Use the book review about the Major League Baseball season to answer these questions.
1. For which newspaper does Barry Svrluga write about baseball?
2. In how many days was last year's 162-game schedule completed?
3. At whose Northern Virginia home do the two veteran position players lift weights?

Top of Supplied text

Regular TAS readers know I like baseball more than most. But even for me the 162-game regular Major League Baseball season, followed by endless layers of playoffs that reach almost to November, is a bit overlong. You can have too much of almost any good thing. Even very good things. (I always meant to ask Carlo Ponti about this, but alas, I waited too long.)

And I only observe this over-muchness from my office couch. Imagine being a player and having to suit up and be at the top of one’s game almost every night (and the odd day) from the football weather of early April through the football weather of October (or even, given a World Series rainout or two, early November). In his slight and not altogether successful book, Washington Post baseball writer Barry Svrluga attempts to give readers a feel for the long grind that is the Major League Baseball season.

I say not altogether successful because, in spite of much good stuff in the book, I would have appreciated more details on how individual players deal with the inevitable physical nicks and strains as well as the fatigue that accumulate as the summer progresses. And more details on how players deal with the mental stress that builds along with the pain. The amusing but incoherent Yogi quote aside, baseball is indeed a very mental game. Even though many plays may go by before the ball goes to any individual defender, players must have their heads in the game at all times. If not, costly blunders are sure to follow. Usually in front of tens of thousands (unless the game is being played in The Trop).

One of baseball’s charms is its everydayness. But this charm comes at a price for players as the optimistic spring morphs into the dog days of late summer in the bigs. (Yes, yes, before the emails start pouring in, modern players are richly – some would say insanely – compensated for the rigors they endure in lieu of those of legitimate work.) By August and September, just about every regular player is banged up in various ways, and, unlike in other sports, there are very few off days in which to recover. The game’s schedule and its demands on body and mind are relentless. Those with short attention spans need not apply. Last year’s 162-game schedule was completed in 182 days. After a game, an NBA player make take it easy at the next day’s practice. Baseball players have another game the next day.  

As Svrluga covers the Washington Nationals, his examples come from Nationals players, wives, scouts, traveling secretary, and GM. He opens with veteran position players Ryan Zimmerman and Jason Werth lifting weights at Werth’s Northern Virginia home with the Nationals’ two strength and fitness coaches. Players need to start the season fit and strong, because, Svrluga writes, “When the games begin, all that muscle will deteriorate, eroded by the pounding surf that is the baseball season, coming at them wave after wave after wave.”  Players also have the opposite problem of many of us, that is they have trouble keeping on weight as summer heat and the number of daily games played build up (though Pablo Sandoval, Bartolo Colon, and Prince Fielder have managed to overcome in this regard).

Bottom of Supplied text
Top of Information

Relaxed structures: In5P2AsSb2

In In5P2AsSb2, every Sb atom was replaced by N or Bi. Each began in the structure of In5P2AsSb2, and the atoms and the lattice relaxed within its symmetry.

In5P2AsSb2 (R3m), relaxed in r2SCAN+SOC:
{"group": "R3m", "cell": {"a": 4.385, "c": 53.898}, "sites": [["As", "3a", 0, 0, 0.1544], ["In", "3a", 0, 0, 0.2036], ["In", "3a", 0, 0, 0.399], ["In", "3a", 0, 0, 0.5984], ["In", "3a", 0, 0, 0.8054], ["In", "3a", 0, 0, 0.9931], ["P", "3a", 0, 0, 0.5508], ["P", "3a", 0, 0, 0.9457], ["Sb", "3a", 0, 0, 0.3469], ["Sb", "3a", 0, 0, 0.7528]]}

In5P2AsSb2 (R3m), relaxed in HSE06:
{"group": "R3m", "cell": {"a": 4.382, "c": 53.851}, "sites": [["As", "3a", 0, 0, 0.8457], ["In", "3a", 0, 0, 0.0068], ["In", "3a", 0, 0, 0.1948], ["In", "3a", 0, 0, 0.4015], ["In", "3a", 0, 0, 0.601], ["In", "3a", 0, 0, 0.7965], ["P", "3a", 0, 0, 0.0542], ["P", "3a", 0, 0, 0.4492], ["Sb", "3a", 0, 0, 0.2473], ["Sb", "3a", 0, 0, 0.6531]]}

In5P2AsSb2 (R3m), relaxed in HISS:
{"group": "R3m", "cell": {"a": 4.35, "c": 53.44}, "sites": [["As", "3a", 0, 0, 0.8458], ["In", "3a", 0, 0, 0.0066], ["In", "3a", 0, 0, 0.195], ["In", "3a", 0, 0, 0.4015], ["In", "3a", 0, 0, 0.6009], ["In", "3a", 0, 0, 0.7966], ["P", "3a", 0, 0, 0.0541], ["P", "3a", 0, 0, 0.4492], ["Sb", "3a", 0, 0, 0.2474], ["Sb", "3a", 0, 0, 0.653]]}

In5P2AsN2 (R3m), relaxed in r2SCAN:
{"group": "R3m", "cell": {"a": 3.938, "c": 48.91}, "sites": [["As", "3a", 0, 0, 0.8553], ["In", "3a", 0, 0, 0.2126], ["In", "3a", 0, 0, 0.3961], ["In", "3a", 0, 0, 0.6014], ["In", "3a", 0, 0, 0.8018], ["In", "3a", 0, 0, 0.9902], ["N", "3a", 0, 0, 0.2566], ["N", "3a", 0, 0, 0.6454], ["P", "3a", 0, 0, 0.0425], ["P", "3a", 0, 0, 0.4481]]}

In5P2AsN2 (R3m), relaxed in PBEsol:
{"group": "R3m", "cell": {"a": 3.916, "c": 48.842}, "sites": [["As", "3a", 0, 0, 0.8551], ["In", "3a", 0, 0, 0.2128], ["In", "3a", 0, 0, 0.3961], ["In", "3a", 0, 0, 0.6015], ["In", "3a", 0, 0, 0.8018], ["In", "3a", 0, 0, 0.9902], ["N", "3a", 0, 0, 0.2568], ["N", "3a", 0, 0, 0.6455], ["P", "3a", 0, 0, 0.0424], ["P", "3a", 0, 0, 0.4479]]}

Bottom of Information
Top of Information

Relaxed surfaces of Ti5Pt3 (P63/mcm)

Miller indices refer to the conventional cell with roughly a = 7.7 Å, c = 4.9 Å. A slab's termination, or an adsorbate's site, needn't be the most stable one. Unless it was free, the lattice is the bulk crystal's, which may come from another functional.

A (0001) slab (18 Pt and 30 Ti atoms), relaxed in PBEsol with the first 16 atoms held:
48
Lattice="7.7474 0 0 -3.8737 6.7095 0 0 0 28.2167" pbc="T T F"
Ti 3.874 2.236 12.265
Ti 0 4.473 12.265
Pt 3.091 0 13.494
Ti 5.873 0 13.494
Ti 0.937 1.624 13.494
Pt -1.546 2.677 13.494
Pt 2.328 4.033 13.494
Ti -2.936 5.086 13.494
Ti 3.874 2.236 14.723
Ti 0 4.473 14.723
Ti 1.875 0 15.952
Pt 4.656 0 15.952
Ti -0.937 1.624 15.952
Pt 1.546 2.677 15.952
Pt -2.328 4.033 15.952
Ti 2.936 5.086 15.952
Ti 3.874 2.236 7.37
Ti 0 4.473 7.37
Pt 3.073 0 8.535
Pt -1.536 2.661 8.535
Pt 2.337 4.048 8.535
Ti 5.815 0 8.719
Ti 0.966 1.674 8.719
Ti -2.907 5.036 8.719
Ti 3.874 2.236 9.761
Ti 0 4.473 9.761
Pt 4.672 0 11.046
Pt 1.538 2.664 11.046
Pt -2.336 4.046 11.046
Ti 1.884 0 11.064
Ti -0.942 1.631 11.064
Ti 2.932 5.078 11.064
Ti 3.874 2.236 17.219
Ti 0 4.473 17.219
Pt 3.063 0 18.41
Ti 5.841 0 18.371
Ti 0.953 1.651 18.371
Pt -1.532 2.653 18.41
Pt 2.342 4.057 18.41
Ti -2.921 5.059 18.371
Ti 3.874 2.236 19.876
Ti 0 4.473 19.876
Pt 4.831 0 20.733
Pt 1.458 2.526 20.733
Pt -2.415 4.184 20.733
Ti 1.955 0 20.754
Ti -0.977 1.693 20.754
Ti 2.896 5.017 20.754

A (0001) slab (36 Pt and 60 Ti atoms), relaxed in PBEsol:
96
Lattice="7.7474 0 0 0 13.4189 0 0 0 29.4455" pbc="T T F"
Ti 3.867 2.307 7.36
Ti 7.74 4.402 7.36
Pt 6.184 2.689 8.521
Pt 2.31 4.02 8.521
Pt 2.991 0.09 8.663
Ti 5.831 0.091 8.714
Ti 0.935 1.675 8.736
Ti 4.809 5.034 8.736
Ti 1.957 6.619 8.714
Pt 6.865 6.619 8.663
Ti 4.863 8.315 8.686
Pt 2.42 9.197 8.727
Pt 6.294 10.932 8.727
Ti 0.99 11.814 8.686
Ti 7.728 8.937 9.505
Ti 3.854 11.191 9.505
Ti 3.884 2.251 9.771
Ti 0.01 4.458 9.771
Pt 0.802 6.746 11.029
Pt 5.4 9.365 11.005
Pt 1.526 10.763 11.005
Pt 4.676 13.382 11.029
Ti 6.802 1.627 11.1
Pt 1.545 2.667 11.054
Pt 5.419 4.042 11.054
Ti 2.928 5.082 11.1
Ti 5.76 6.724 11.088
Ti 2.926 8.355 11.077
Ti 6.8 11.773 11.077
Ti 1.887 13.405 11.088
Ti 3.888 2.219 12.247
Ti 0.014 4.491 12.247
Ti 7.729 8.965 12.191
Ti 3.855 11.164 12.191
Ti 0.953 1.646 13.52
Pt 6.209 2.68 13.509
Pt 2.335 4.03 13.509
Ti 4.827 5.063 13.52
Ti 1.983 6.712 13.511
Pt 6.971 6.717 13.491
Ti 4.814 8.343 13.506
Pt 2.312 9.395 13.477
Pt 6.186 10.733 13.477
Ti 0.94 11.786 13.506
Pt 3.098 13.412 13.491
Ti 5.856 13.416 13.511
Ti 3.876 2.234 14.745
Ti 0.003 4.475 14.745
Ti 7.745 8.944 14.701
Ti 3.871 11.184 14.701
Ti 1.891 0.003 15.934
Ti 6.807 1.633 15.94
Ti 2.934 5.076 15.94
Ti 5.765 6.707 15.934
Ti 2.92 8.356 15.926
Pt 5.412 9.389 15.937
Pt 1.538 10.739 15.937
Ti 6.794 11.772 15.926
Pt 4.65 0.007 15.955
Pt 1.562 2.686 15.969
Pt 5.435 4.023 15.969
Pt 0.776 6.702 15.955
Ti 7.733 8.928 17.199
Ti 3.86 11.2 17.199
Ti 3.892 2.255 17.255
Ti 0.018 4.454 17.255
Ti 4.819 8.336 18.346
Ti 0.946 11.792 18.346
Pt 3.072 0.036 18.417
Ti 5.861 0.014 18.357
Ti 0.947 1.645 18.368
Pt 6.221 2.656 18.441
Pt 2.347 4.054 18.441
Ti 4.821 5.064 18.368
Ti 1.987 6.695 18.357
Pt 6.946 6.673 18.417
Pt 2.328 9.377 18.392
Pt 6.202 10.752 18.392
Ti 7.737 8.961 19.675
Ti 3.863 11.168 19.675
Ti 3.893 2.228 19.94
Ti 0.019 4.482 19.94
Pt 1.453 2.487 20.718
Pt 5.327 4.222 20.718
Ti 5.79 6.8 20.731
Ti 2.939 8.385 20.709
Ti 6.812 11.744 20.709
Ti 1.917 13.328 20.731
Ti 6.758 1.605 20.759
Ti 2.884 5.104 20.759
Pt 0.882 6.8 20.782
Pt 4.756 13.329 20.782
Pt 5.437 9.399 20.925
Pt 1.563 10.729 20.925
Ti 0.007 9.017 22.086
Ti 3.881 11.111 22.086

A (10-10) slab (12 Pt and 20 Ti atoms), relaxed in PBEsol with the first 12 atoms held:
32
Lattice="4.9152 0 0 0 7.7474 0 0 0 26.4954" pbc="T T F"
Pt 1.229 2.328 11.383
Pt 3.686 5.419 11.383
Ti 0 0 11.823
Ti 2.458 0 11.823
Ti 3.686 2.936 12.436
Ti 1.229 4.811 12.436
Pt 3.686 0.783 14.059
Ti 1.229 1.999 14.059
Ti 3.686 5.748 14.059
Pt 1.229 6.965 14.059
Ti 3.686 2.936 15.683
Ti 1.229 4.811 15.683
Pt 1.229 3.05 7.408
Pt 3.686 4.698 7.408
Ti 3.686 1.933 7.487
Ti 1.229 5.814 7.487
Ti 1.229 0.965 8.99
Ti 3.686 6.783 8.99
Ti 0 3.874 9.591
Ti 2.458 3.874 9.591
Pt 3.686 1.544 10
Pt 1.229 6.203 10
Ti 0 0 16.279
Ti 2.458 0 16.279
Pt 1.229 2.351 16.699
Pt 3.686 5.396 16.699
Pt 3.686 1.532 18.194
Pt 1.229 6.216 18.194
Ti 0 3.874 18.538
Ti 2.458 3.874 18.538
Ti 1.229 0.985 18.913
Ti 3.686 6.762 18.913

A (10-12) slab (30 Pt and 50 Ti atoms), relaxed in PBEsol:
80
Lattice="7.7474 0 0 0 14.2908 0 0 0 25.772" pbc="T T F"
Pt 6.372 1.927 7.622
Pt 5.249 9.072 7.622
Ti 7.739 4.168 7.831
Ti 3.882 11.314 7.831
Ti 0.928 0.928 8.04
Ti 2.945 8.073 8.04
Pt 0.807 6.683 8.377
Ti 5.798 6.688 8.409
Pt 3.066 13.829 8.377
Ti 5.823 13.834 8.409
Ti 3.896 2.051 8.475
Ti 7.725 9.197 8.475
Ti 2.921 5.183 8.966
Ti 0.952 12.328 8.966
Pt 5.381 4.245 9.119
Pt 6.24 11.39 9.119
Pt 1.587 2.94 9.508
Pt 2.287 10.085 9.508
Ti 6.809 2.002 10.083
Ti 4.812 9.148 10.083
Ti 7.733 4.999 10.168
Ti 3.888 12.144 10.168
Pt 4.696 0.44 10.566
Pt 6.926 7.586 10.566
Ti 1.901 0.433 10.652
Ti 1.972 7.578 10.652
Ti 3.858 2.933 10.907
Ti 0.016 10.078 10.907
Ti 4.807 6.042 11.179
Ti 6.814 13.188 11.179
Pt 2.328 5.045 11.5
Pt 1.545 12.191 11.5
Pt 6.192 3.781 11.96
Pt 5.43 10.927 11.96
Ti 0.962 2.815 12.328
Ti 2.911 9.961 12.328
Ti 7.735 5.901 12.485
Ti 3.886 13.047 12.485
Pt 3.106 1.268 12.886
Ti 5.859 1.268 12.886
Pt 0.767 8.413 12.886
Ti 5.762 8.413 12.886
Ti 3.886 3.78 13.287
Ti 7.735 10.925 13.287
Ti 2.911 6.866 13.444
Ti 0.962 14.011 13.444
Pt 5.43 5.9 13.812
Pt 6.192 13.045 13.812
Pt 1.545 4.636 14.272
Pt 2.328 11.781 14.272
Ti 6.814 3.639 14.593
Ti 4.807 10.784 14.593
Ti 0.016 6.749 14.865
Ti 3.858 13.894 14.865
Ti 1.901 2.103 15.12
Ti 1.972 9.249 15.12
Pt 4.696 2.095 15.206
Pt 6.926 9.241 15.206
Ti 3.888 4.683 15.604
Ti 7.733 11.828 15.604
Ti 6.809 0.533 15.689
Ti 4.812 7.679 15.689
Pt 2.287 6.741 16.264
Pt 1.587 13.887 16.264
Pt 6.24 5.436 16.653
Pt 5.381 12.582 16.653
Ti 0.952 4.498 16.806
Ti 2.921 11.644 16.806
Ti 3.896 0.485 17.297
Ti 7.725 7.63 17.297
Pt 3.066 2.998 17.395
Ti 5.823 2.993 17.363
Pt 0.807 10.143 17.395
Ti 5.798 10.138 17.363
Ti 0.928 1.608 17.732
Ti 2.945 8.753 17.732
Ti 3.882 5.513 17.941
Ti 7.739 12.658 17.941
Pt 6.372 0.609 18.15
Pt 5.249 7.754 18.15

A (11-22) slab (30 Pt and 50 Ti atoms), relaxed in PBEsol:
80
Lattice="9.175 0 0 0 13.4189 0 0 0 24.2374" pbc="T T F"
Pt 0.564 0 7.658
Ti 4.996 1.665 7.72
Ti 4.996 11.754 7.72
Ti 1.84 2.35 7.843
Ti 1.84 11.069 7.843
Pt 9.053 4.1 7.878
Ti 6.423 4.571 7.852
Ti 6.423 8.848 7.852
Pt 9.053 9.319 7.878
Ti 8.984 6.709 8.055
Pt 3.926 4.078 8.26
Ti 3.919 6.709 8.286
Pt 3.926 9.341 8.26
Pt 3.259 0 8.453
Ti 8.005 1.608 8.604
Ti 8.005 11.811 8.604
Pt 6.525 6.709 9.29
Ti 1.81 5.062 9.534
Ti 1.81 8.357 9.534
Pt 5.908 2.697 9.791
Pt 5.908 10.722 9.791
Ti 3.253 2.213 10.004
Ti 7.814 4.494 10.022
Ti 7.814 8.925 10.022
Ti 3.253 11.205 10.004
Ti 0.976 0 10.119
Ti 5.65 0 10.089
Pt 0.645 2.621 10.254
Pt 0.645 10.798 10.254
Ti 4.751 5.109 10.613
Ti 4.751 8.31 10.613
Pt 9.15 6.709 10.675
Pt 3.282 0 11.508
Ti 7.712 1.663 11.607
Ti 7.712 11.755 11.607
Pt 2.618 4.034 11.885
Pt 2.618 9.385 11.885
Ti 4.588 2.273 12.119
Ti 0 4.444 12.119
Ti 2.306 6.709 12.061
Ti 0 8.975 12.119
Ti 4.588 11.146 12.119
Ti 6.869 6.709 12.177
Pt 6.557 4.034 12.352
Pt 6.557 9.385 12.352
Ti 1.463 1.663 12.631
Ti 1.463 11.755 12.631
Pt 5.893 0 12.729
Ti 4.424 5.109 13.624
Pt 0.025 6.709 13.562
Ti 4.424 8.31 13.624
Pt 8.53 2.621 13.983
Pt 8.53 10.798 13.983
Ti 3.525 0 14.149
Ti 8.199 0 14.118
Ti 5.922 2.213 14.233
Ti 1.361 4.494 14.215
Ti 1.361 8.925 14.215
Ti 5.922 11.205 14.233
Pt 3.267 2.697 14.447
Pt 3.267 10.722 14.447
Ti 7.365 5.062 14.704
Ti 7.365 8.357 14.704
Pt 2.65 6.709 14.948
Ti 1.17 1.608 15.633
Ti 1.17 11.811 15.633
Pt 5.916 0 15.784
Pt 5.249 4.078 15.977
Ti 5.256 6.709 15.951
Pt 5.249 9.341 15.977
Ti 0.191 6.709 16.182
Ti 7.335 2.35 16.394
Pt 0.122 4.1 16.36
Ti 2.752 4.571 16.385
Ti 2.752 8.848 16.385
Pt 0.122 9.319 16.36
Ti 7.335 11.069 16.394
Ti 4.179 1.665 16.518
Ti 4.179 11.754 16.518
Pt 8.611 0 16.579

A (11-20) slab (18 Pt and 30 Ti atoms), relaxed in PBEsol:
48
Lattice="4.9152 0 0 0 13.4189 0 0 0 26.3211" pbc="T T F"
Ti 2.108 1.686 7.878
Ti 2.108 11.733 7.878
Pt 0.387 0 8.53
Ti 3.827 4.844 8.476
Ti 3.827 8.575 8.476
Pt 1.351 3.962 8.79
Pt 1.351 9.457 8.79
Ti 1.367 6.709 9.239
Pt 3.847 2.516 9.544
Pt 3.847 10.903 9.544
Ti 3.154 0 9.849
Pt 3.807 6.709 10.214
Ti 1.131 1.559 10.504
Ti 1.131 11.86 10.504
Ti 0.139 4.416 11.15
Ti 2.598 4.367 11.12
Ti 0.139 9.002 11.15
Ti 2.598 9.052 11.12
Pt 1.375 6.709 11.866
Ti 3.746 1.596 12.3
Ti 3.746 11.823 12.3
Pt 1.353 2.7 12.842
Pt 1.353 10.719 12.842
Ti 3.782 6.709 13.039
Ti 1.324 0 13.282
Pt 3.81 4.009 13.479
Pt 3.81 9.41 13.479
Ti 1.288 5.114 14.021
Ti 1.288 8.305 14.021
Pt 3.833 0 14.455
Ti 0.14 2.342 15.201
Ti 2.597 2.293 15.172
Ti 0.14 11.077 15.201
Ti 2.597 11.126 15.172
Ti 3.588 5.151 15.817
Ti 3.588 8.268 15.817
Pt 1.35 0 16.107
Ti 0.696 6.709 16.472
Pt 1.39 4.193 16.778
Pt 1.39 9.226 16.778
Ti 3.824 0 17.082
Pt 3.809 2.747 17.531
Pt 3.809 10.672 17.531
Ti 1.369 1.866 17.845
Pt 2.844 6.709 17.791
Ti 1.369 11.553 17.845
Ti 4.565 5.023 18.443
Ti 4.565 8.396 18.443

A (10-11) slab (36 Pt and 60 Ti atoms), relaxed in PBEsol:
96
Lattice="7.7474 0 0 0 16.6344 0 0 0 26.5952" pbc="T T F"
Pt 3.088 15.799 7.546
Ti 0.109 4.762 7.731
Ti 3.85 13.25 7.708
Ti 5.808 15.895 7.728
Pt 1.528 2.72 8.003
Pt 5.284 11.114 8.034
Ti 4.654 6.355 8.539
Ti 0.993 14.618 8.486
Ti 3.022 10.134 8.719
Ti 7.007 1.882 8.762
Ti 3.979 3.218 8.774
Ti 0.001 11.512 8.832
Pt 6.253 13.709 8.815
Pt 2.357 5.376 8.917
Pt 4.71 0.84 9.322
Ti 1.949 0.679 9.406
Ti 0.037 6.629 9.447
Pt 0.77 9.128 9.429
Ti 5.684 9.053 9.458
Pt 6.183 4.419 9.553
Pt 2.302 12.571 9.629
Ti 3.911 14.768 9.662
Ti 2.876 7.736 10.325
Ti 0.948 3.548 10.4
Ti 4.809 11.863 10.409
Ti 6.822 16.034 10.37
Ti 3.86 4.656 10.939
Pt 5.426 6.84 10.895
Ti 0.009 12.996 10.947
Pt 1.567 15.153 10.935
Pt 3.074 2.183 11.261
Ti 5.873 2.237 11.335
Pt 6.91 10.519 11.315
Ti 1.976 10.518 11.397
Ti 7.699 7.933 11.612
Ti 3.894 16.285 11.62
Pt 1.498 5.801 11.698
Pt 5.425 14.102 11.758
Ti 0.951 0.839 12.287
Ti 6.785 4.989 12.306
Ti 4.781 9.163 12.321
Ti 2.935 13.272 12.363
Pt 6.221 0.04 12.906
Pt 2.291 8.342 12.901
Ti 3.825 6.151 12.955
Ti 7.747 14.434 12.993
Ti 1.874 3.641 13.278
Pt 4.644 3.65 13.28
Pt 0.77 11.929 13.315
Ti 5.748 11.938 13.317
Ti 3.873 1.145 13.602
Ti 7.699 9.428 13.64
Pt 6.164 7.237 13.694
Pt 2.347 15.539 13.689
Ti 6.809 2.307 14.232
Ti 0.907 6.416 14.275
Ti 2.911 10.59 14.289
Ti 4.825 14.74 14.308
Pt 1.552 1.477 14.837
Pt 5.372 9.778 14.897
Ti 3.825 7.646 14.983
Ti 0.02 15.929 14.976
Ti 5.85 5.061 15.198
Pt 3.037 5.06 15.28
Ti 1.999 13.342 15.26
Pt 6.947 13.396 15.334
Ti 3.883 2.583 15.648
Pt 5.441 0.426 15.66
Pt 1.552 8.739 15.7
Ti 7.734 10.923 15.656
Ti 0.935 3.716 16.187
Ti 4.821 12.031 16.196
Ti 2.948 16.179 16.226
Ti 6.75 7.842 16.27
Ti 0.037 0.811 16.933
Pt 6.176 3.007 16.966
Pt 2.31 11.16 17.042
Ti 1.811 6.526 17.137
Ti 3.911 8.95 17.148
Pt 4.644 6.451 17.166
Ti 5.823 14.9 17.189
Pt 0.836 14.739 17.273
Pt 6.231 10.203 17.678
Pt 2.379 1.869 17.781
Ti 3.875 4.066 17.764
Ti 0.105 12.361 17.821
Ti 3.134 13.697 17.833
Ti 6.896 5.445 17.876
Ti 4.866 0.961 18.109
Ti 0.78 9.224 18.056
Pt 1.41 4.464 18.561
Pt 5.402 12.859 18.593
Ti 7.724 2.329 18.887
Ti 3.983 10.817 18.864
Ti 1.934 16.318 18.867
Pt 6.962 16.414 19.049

Bottom of Information

- **Solution to the exercise**
1. Barry Svrluga writes about baseball for the Washington Post.
2. Last year's 162-game schedule was completed in 182 days.
3. They lift weights at Jason Werth's home.